WORK INSTRUCTION 1:
Which interface and classes does the code in the newsgroup post about compile time and runtime references declare? List each one by name, saying whether it is an interface or a class.
WORK INSTRUCTION 2:
To which newsgroup was the newsgroup post about compile time and runtime references sent?

Re: Difference between compile time and runtime reference/objects

From:

Wojtek <nowhere@a.com>

Newsgroups:

comp.lang.java.programmer

Date:

Mon, 10 Mar 2008 18:47:20 GMT

Message-ID:

<mn.52c37d8339725db0.70216@a.com>

lielar wrote :

Hi

I have the following code
-------------------------------------------------
interface I {
        int i = 0;
}

class A implements I {
        int i = I.i + 1;

}

class B extends A {
    int i = I.i + 2;

    static void printAll(A obj) {
           System.out.println(obj.i);
    }

The signature for the printAll method specifies the 'A' class. Since
'B' extends 'A', 'B' can be passed in, however it will be treated as an
'A'.

    public static void main(String [] args) {
           B b = new B();
           A a = new B();
           printAll(a);
           printAll(b);
      }

}

So printAll(a) is a 'B', which is then treated as an 'A'.
printAll(b) is also treated as an 'A'

-----------------------------------------------------

I get 1, 1. As the second object I passed is of reference and object
type B , why is it that the answer it prints? Without overloading the
method, can I make it print '2'?

No. You must have:

static void printAll(B obj) {
System.out.println(obj.i);

The compiler will then choose the proper method for the class you are
passing in.

Side note: Always use properly named variables, classes. There is some
confusion with:

B b = new B();
A a = new B();

--
Wojtek :-)

THE DATA:
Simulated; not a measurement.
{"formula": "Be2C", "space_group": "Fm-3m", "property": "the cohesive energy", "method": {"name": "diffusion Monte Carlo on cohesion, starting from the crystal as relaxed in r²SCAN", "program": "QMCPACK 4.4.0; Quantum ESPRESSO 7.5", "as_run": ["QMCPACK calculated the energy by diffusion Monte Carlo, with the nodes of LDA's orbitals, for the structure that r²SCAN relaxed, and moved no atom."], "by_quantity": ["cohesive energy: diffusion Monte Carlo"], "in_general": "Fixed-node diffusion Monte Carlo on LDA's orbitals with ccECP pseudopotentials, extrapolated from two supercells and two time steps, without vibrations or spin–orbit coupling. In our tests this set-up missed twelve simple crystals' measurements without zero-point energy (Goldzak et al., 2022) by 0.05 eV per atom on average and 0.12 at most. r²SCAN's average was 0.06. This set-up missed some compounds of Ti or later groups' metals by up to 0.8. Quantum ESPRESSO gives the crystal's orbitals and size corrections, and QMCPACK its energy. The free atoms are QMCPACK's on PySCF's orbitals, or PySCF's alone for H, Li, Be, Na and Mg. Our own scripts extrapolate the energies.", "caveats": ["The error is that of the walks' statistics and of the extrapolation from two supercells to an endless crystal, with an allowance for the fixed nodes and the pseudopotentials. That allowance, 0.06 eV per atom, mostly cancels between two forms of one formula. But a run scatters by about 0.02, or about its statistical error where that is larger, and such scatter doesn't cancel."]}, "notes": ["QMCPACK calculated the energy by diffusion Monte Carlo, with the nodes of LDA's orbitals, for the structure that r²SCAN relaxed, and moved no atom.", "The error is that of the walks' statistics and of the extrapolation from two supercells to an endless crystal, with an allowance for the fixed nodes and the pseudopotentials. That allowance, 0.06 eV per atom, mostly cancels between two forms of one formula. But a run scatters by about 0.02, or about its statistical error where that is larger, and such scatter doesn't cancel. The statistical error is a chosen aim, which longer walks would lower."], "caution": "Some of these results are doubtful; see the notes after them.", "structure": {"cell": {"a": 4.321}, "sites": [["Be", "8c", 0.25, 0.25, 0.25], ["C", "4a", 0, 0, 0]], "relaxed_in": "r²SCAN", "starting_structure": "a measured one from the Crystallography Open Database"}, "values": {"cohesive_energy_by_diffusion_Monte_Carlo_in_eV_per_atom": 5.06, "correction_by_diffusion_Monte_Carlo_to_the_cohesive_energy_in_eV_per_atom": -0.3}, "notes_on_the_results": {"notes": ["Cohesive energy by diffusion Monte Carlo: 5.06 ± 0.07 eV per atom, from free atoms with the same pseudopotentials, without zero-point motion.", "r²SCAN itself gives 5.36 eV per atom, so the correction by diffusion Monte Carlo is −0.30 ± 0.07.", "The walks were in supercells of 24 and 90 atoms at a time step of 0.025 Ha⁻¹, and in the smaller at 0.05 too. Their cohesive energies were first corrected in LDA, by +0.020 and −0.019 eV per atom for their k-points, and by −0.325 and −0.087 for their size, after Kwee, Zhang and Krakauer (2008). The extrapolation to an endless crystal then changes the larger's by −0.001, and that to no time step by −0.007. The walks' statistics alone give an error of 0.011. In our tests this set-up bound three of four binary compounds of Be too weakly, by about 0.1 eV per atom, so the cohesive energy of Be₂C may be too low by about that much."], "on_the_method": {"caveats": ["The walks' statistics alone give an error of 0.011. In our tests this set-up bound three of four binary compounds of Be too weakly, by about 0.1 eV per atom, so the cohesive energy of Be₂C may be too low by about that much."], "uncertainty_of_the_calculation": {"cohesive energy": "0.07 eV per atom"}}}, "run_times": {"this_calculation": ["Quantum ESPRESSO, LDA ground states without and with the KZK finite-size correction (3 atoms, 640 k-points, 240 Ry cutoff): 25 s on 16 vCPUs (AMD EPYC)."]}}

WRITTEN ANSWER 1:
- I (interface)
- A (class)
- B (class)

WRITTEN ANSWER 2:
comp.lang.java.programmer